There are also plenty of fashion treasures to be found: relics of Clark’s regular collaborations with the cult fashion label BodyMap, whose innovative designs emerged from the clubs alongside Clark’s radical dance performances, as well as glimpses across the videos of pieces by Alexander McQueen and Gucci. (A painting by the artist and club kid Trojan that inspired Atlas’s sets for Hail the New Puritan, meanwhile, was offered for the exhibition by Kim Jones from his personal collection.) Nowhere does Clark’s sprawling body of work feel more bracingly contemporary than in his democratic understanding of all forms of creativity, from classical ballet to streetwear design. 

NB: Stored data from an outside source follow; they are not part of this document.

formula	space group	case	functional	remark	result
monoclinic K₂SiTe₃	Cc, no. 9	-	ML-r2SCAN and r2SCAN+rVV10	-	high-frequency relative permittivity 4.95
Ba2PrGaSe5	Cmc21	-	ML-r2SCAN+rVV10	-	formation enthalpy -1.91 eV atom⁻¹
tetragonal Au₃CaGe	P4/nmm, no. 129	(Au_Ca + Ca_Au) defect complex, charge: 0	ML-r²SCAN	-	close anti-site pair energy 1.76 eV
orthorhombic CuCo₆Ti₅	Immm, no. 71	-	ML-r²SCAN	-	formation enthalpy -0.32 eV atom⁻¹
HfGa₂/InAlAs₂ (001) stack	-	-	ML-r²SCAN	-	interfacial energy 0.67 J m-2
orthorhombic Ni₂Rh(0 1 5)	Immm, no. 71	-	ML-r²SCAN	-	E_vac − E_F 4.85 eV
Pt (111) [Fm3̄m]/B₆As (101̄1) [R3̄m] contact	-	-	ML-r2SCAN+rVV10 with HSE06 band edges	this method failed a lab check	n-type SBH 1.85 eV
Y11Al20MoO48	F222	-	ML-r²SCAN	-	average electron effective mass 3.9 mₑ
Sc4C2AsS	P-6m2	-	ML-r²SCAN	-	shear modulus G 84 GPa
GaAsSb (50% Sb)/AlSb interface on a (001) Al₀.₉₃₇₅Ga₀.₀₆₂₅As₀.₄₃₇₅Sb₀.₅₆₂₅ substrate	-	-	ML-HSE06+SOC	this method failed a lab check	electron barrier from the first layer into the second layer 0.48 eV
orthorhombic NiYN₂	Pnma, no. 62	-	ML-r²SCAN	-	bulk elastic modulus 175 GPa
SrGd2BO5	Cm	(010) surface, from the bulk band edges	ML-r²SCAN	-	ionization potential 2.71 eV
melt-quenched amorphous CuZr (atomic ratio Cu:Zr = 78:22)	-	-	ML-r²SCAN	a learned potential made the glass	formation energy -0.05 eV atom⁻¹
orthorhombic Ti₃ZnBi₂Sr₂O₁₂	Cmm2, no. 35	-	ML-r²SCAN	-	average electron effective mass 1.12 mₑ
monoclinic PbGeP₂O₈(1 0 1)	C2/m, no. 12	from the bulk band edges	ML-r²SCAN	-	ionization potential 8.08 eV
InSn18As6	P1	-	ML-r²SCAN	-	formation enthalpy 0.00 eV atom⁻¹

Part of this resonance with the present moment is more poignant, too. The hopelessness felt by Clark and his first generation of collaborators, and the fiercely political, anarchic artistic spirit that bubbled out of it, was partly the product of working under a right-wing Thatcherite government, whose cynical approach to the creative industries ended up formeting some of the most powerful British art of the 20th century. And despite being many years in the making, the exhibition’s arrival at a moment when funding for the arts is in crisis, with today’s Conservative government recommending workers within the creative sector to “retrain and find other jobs”, feels both profound and timely.

Yet despite these rich (and knowing Clark’s fascination with British history, likely intentional) parallels, where the exhibition feels most vital is where it holds its eye firmly on the future. There may have been an extensive series of live performances planned to accompany the show that have sadly been cancelled, but Clark and the curator’s wish for this inclusive, genre-defying creative universe to provide fertile inspiration to a new generation of creatives doesn’t feel unearned. With the extensive offering of videos on display, many of which have never been on public view before, it’s a world to get lost in – but ultimately, to be influenced by. “We didn’t want this to be an archival exhibition, we wanted to celebrate him as a living artist,” Ostende explains. “It’s about looking forward as well as to the past; about taking the exhibition into a second phase, and seeing it reinterpreted in the eyes of some of the participating artists.”

It’s partly for this reason that Clark has refused interviews around the exhibition, preferring to let the work exist as something in its own right. Still, in an interview with Ostende that is reprinted in the exhibition catalogue, Clark says, with typical impish humour: “You are aware that, for me, my work is a matter of life and death?” With Cosmic Dancer, Clark’s extraordinary body of work feels ready to be passed onto the next generation – even as it remains, in its own right, fiercely alive.

Michael Clark: Cosmic Dancer is at the Barbican, London, until January 3, 2021.